> **DIRECTIONS**
Everything in the data below is left aside except the lines from the one containing "At the PBEsol+D3(BJ)" through the one containing "0.941 states/eV per atom"; repeat those exactly.
Top of RECORDS FOR THE EXERCISE
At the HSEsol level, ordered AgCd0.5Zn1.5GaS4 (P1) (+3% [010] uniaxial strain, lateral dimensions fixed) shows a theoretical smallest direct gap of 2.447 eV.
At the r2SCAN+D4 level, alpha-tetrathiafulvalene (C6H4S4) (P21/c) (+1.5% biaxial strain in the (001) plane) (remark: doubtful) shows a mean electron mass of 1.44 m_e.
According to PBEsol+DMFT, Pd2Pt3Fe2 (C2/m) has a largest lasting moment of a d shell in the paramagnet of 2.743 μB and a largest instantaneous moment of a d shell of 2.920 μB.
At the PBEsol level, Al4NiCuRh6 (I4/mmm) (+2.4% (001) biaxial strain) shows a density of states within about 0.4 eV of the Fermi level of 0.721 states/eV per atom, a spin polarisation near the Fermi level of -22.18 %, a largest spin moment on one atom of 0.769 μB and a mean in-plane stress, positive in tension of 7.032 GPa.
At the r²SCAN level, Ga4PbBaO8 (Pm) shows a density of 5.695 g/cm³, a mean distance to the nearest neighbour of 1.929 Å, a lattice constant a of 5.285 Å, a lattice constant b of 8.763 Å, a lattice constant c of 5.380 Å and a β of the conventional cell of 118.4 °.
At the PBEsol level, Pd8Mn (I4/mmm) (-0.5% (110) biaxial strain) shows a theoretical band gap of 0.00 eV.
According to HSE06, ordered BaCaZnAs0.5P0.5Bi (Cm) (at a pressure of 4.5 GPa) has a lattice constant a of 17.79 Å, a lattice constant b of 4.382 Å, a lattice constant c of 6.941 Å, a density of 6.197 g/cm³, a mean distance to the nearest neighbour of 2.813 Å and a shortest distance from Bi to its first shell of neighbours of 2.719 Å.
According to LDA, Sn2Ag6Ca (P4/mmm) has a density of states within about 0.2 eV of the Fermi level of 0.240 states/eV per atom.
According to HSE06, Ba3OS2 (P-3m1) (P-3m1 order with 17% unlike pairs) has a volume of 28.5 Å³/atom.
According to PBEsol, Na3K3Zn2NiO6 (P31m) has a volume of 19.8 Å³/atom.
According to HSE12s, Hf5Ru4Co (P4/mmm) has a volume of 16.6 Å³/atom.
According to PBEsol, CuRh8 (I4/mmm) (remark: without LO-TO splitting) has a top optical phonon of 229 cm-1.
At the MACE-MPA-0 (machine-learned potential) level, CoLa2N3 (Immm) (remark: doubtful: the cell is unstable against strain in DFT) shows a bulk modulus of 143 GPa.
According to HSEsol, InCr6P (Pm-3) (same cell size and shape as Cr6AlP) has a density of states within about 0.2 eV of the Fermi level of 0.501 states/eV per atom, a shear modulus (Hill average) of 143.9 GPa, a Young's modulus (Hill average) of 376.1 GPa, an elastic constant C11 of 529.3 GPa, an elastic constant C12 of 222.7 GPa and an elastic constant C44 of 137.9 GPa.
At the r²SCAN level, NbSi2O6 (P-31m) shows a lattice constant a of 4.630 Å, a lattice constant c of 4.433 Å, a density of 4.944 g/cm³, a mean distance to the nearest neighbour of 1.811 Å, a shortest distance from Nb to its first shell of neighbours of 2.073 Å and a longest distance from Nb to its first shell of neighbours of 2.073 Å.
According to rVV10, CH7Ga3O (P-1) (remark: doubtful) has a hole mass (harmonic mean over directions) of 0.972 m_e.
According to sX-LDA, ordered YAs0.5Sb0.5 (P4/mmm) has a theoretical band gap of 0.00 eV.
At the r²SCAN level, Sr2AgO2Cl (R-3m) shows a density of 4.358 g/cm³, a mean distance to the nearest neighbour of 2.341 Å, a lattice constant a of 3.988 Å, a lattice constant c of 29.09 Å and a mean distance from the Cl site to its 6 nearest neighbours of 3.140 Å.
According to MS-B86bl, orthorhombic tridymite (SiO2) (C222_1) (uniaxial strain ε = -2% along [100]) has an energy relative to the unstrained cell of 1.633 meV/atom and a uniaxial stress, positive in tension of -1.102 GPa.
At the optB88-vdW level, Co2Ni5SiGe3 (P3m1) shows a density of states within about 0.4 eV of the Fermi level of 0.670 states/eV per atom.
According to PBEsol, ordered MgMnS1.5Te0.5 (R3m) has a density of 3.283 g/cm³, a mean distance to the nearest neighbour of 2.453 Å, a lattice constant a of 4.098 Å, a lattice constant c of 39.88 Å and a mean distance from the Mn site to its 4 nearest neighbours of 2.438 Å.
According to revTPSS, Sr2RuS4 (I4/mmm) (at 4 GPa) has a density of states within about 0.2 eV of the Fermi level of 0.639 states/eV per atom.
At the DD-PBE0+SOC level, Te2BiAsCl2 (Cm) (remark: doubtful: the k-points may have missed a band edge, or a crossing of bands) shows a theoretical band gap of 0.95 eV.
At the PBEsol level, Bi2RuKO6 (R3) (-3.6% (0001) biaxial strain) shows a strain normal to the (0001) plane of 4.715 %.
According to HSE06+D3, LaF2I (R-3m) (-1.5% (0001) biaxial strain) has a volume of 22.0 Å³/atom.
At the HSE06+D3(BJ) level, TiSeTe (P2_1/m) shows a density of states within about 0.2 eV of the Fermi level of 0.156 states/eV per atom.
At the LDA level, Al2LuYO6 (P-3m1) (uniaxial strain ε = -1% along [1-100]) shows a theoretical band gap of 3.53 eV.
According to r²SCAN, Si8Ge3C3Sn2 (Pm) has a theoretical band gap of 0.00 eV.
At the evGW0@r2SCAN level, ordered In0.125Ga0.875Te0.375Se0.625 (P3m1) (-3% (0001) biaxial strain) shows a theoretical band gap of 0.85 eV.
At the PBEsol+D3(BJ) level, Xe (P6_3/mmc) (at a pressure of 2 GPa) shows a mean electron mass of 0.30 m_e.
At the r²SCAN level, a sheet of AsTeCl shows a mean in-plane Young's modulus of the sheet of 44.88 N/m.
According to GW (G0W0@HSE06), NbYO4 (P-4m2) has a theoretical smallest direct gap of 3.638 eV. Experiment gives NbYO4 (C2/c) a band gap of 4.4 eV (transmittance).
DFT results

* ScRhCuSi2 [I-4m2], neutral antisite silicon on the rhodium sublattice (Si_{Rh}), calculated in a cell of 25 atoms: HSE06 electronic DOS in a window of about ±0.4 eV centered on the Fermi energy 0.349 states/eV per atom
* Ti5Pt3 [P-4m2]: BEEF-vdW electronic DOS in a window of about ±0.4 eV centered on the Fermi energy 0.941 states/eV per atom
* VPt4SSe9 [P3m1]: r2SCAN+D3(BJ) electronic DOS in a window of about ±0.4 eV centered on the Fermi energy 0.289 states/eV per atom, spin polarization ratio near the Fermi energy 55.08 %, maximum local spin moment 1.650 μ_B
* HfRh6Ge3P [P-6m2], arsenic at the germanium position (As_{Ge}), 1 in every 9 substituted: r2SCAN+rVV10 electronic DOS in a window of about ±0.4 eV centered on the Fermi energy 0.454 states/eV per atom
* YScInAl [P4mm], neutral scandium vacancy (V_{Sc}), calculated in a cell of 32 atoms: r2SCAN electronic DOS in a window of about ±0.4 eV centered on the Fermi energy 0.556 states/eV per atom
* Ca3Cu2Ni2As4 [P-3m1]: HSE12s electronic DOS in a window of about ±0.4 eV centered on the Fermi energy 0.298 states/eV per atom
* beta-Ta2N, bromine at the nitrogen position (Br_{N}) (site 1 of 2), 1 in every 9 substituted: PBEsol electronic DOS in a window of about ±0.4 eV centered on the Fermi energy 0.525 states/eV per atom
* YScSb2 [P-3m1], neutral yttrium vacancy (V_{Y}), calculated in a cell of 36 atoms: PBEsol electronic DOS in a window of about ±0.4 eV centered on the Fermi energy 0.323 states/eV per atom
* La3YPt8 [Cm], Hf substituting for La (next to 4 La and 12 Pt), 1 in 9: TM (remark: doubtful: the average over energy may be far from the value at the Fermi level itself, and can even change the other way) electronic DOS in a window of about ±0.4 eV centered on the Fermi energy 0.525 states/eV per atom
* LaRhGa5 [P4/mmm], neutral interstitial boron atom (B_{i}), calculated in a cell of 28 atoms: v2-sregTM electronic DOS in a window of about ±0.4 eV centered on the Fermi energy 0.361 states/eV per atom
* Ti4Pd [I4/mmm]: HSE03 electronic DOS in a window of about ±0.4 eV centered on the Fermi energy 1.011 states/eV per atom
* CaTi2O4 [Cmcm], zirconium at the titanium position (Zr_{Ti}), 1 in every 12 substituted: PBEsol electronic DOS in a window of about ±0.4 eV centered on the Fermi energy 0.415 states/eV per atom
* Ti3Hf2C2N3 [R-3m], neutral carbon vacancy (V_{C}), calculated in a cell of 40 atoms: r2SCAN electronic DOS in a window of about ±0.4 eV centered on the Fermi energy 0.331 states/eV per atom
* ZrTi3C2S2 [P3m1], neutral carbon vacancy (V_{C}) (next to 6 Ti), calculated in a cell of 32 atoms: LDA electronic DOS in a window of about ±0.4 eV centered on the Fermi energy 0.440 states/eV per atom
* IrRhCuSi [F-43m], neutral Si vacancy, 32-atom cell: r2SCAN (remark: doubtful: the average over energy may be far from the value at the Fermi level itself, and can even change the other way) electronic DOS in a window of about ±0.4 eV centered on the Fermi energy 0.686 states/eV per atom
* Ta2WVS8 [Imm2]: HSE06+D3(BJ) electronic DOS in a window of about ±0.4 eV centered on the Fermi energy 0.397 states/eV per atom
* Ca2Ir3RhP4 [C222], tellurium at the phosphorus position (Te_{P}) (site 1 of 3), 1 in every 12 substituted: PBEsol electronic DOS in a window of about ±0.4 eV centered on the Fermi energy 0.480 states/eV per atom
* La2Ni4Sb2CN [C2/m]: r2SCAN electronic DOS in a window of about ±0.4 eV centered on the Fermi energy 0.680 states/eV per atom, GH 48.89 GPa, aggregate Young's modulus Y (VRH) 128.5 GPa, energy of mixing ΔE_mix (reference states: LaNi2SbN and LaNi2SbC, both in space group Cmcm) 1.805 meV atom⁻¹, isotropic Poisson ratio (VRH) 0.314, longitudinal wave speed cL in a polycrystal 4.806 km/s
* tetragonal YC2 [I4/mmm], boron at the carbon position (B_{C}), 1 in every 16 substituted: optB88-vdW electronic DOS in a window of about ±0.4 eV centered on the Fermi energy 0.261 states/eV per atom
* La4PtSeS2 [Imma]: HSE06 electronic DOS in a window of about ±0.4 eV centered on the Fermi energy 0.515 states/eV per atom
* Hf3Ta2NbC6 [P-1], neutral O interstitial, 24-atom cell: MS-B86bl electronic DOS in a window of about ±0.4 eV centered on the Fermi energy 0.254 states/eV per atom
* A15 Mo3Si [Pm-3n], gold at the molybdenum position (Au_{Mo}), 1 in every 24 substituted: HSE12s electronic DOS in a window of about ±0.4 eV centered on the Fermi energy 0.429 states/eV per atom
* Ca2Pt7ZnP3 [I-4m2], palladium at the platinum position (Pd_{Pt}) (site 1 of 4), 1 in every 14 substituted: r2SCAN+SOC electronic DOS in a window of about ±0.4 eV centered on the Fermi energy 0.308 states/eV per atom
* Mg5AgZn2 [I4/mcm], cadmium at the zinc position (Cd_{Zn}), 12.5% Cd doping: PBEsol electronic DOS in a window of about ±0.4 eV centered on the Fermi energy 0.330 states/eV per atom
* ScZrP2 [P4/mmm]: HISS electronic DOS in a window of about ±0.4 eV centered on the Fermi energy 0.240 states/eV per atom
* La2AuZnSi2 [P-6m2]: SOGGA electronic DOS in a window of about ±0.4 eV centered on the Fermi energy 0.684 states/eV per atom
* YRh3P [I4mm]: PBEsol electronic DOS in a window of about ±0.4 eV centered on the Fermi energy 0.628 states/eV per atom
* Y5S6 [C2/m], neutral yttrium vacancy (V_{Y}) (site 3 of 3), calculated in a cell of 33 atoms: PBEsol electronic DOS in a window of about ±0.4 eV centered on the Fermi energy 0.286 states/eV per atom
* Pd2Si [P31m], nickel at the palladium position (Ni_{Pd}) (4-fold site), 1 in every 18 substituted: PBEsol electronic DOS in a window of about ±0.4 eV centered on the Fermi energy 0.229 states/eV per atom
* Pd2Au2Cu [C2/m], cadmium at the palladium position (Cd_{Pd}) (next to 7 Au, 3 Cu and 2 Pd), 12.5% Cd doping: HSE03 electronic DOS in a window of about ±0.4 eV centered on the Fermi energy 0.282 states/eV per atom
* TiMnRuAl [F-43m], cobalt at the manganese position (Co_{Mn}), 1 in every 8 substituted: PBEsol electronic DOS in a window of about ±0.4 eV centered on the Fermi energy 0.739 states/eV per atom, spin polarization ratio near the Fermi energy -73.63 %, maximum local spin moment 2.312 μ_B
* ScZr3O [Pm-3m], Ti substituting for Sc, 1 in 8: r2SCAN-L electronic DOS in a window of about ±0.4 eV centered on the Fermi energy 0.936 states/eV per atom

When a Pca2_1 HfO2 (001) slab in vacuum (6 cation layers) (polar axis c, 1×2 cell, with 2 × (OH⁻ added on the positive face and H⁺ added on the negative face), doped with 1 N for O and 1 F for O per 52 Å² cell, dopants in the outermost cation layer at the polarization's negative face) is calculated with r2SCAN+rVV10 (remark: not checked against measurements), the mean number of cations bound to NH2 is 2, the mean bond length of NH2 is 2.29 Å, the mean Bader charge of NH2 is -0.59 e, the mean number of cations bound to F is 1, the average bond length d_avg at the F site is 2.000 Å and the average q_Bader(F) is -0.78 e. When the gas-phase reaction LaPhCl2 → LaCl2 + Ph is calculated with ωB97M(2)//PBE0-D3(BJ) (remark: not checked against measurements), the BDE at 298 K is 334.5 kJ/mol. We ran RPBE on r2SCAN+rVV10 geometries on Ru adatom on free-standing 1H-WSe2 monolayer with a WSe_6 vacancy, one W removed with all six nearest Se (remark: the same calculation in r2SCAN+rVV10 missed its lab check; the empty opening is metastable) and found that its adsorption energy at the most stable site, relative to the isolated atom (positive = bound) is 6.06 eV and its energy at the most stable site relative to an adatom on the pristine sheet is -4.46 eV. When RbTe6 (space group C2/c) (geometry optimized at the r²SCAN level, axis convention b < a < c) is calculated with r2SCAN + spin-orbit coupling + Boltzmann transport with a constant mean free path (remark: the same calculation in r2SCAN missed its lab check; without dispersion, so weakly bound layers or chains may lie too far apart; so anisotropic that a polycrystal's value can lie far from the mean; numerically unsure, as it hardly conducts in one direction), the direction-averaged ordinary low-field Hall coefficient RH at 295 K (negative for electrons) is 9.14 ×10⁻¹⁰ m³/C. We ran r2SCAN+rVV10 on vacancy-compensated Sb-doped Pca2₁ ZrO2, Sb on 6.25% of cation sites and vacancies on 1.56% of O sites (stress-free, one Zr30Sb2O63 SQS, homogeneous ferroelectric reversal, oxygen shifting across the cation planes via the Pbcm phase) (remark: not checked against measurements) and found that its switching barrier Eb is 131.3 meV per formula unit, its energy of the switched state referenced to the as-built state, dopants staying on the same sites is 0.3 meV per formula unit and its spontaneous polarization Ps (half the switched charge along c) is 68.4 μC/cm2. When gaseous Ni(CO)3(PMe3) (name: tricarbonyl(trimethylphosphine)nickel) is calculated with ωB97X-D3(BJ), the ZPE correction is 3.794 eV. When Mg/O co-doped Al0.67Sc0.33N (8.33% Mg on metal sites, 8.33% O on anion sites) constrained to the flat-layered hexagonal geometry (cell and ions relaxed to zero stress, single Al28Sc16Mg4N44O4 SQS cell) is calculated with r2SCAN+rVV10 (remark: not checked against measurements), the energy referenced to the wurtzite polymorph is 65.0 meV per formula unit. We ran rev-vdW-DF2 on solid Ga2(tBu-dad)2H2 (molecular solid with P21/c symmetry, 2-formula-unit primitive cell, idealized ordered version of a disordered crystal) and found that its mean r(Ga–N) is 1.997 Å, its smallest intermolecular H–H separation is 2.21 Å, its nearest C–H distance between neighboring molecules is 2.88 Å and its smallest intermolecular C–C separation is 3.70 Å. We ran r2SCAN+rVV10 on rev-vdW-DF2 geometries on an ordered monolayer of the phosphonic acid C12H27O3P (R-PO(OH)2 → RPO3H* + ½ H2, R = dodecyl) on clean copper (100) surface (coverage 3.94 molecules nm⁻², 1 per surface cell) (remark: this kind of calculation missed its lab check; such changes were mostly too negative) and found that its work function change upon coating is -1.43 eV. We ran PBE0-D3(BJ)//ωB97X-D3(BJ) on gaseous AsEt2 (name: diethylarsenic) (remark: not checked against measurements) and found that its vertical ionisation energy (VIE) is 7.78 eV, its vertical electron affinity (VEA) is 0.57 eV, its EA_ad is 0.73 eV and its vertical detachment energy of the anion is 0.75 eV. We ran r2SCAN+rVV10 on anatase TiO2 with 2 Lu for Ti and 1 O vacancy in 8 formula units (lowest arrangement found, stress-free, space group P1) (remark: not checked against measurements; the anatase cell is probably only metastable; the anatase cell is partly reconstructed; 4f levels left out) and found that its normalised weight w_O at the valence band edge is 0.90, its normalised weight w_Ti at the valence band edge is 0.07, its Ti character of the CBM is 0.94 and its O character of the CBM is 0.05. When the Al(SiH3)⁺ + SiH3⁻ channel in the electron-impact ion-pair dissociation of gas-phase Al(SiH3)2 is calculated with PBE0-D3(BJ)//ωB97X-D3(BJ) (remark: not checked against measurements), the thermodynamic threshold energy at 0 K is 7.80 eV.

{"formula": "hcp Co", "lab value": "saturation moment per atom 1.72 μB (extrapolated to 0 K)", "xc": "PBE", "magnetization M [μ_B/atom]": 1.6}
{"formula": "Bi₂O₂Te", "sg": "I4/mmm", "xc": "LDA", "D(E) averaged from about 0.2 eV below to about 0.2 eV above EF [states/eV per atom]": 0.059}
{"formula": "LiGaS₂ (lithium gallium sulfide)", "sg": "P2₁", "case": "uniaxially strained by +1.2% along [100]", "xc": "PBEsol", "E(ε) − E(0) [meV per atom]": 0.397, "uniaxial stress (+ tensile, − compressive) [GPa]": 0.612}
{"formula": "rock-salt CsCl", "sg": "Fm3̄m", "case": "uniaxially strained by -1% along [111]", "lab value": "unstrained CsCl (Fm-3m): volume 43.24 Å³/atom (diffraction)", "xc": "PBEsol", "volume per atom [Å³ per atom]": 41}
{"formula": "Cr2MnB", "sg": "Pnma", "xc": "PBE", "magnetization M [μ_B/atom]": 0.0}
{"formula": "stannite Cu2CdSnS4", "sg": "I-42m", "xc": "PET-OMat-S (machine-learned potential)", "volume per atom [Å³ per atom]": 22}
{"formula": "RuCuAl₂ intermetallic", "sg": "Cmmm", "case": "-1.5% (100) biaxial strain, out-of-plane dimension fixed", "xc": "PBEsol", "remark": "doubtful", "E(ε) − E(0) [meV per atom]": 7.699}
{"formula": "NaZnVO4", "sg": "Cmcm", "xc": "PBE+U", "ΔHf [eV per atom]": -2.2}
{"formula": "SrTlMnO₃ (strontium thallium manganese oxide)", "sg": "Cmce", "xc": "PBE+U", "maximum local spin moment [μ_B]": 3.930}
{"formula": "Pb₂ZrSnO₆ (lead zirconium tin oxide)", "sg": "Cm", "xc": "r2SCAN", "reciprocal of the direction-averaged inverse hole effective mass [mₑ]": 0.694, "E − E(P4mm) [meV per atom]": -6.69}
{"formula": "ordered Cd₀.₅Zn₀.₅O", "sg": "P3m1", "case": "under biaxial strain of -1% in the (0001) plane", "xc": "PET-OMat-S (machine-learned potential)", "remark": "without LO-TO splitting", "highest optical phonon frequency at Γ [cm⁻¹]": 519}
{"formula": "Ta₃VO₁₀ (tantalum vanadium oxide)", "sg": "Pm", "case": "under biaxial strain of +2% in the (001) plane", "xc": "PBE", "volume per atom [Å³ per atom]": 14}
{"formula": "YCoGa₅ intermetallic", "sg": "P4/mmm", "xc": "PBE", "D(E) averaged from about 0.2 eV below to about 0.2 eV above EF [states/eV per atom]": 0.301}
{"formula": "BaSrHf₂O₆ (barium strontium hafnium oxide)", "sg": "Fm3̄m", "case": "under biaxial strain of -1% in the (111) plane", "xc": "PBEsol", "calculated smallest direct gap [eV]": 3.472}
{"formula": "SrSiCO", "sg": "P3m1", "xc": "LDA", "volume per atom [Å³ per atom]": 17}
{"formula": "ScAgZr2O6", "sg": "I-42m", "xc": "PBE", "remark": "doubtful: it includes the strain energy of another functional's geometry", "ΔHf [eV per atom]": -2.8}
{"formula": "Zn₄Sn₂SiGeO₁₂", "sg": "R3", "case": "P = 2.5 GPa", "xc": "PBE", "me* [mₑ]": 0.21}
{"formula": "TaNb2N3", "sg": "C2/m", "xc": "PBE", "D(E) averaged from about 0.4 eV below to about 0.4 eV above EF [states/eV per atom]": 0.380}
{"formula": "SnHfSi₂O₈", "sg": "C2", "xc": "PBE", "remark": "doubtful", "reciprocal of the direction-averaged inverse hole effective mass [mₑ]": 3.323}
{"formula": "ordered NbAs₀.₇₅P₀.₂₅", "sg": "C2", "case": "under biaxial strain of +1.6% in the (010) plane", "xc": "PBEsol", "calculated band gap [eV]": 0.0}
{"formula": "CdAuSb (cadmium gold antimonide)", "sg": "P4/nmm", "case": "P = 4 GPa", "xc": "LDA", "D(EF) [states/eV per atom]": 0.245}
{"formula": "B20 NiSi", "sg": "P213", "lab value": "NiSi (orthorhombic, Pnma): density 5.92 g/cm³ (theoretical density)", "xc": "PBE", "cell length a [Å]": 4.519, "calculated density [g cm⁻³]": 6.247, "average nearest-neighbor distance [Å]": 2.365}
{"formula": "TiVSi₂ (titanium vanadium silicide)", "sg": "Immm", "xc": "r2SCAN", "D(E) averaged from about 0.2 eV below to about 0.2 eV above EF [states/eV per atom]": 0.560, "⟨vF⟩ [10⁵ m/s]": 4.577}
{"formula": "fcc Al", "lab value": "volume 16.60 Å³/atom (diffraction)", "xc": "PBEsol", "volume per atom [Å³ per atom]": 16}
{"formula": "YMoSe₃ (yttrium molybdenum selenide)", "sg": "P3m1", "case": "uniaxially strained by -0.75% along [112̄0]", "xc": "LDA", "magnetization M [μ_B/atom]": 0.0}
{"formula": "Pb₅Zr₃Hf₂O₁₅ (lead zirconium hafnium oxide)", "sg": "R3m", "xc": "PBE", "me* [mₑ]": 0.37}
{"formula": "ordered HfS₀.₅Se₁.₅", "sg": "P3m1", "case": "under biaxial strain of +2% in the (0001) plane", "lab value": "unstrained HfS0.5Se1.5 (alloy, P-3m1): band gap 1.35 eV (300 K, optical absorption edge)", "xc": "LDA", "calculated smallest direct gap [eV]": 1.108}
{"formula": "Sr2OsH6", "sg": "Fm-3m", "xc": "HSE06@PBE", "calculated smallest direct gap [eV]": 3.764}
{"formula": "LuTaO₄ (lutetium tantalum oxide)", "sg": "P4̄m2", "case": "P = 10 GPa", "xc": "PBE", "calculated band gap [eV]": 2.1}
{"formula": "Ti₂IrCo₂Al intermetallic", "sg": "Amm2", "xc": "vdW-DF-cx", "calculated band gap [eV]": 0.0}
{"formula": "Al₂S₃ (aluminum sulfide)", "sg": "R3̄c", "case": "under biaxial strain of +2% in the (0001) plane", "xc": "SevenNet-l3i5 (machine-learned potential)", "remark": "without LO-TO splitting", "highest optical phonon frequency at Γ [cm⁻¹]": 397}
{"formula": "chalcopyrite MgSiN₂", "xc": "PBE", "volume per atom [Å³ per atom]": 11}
Bottom of RECORDS FOR THE EXERCISE
> **RESPONSE TO THIS EXERCISE**
At the PBEsol+D3(BJ) level, Xe (P6_3/mmc) (at a pressure of 2 GPa) shows a mean electron mass of 0.30 m_e.
At the r²SCAN level, a sheet of AsTeCl shows a mean in-plane Young's modulus of the sheet of 44.88 N/m.
According to GW (G0W0@HSE06), NbYO4 (P-4m2) has a theoretical smallest direct gap of 3.638 eV. Experiment gives NbYO4 (C2/c) a band gap of 4.4 eV (transmittance).
DFT results

* ScRhCuSi2 [I-4m2], neutral antisite silicon on the rhodium sublattice (Si_{Rh}), calculated in a cell of 25 atoms: HSE06 electronic DOS in a window of about ±0.4 eV centered on the Fermi energy 0.349 states/eV per atom
* Ti5Pt3 [P-4m2]: BEEF-vdW electronic DOS in a window of about ±0.4 eV centered on the Fermi energy 0.941 states/eV per atom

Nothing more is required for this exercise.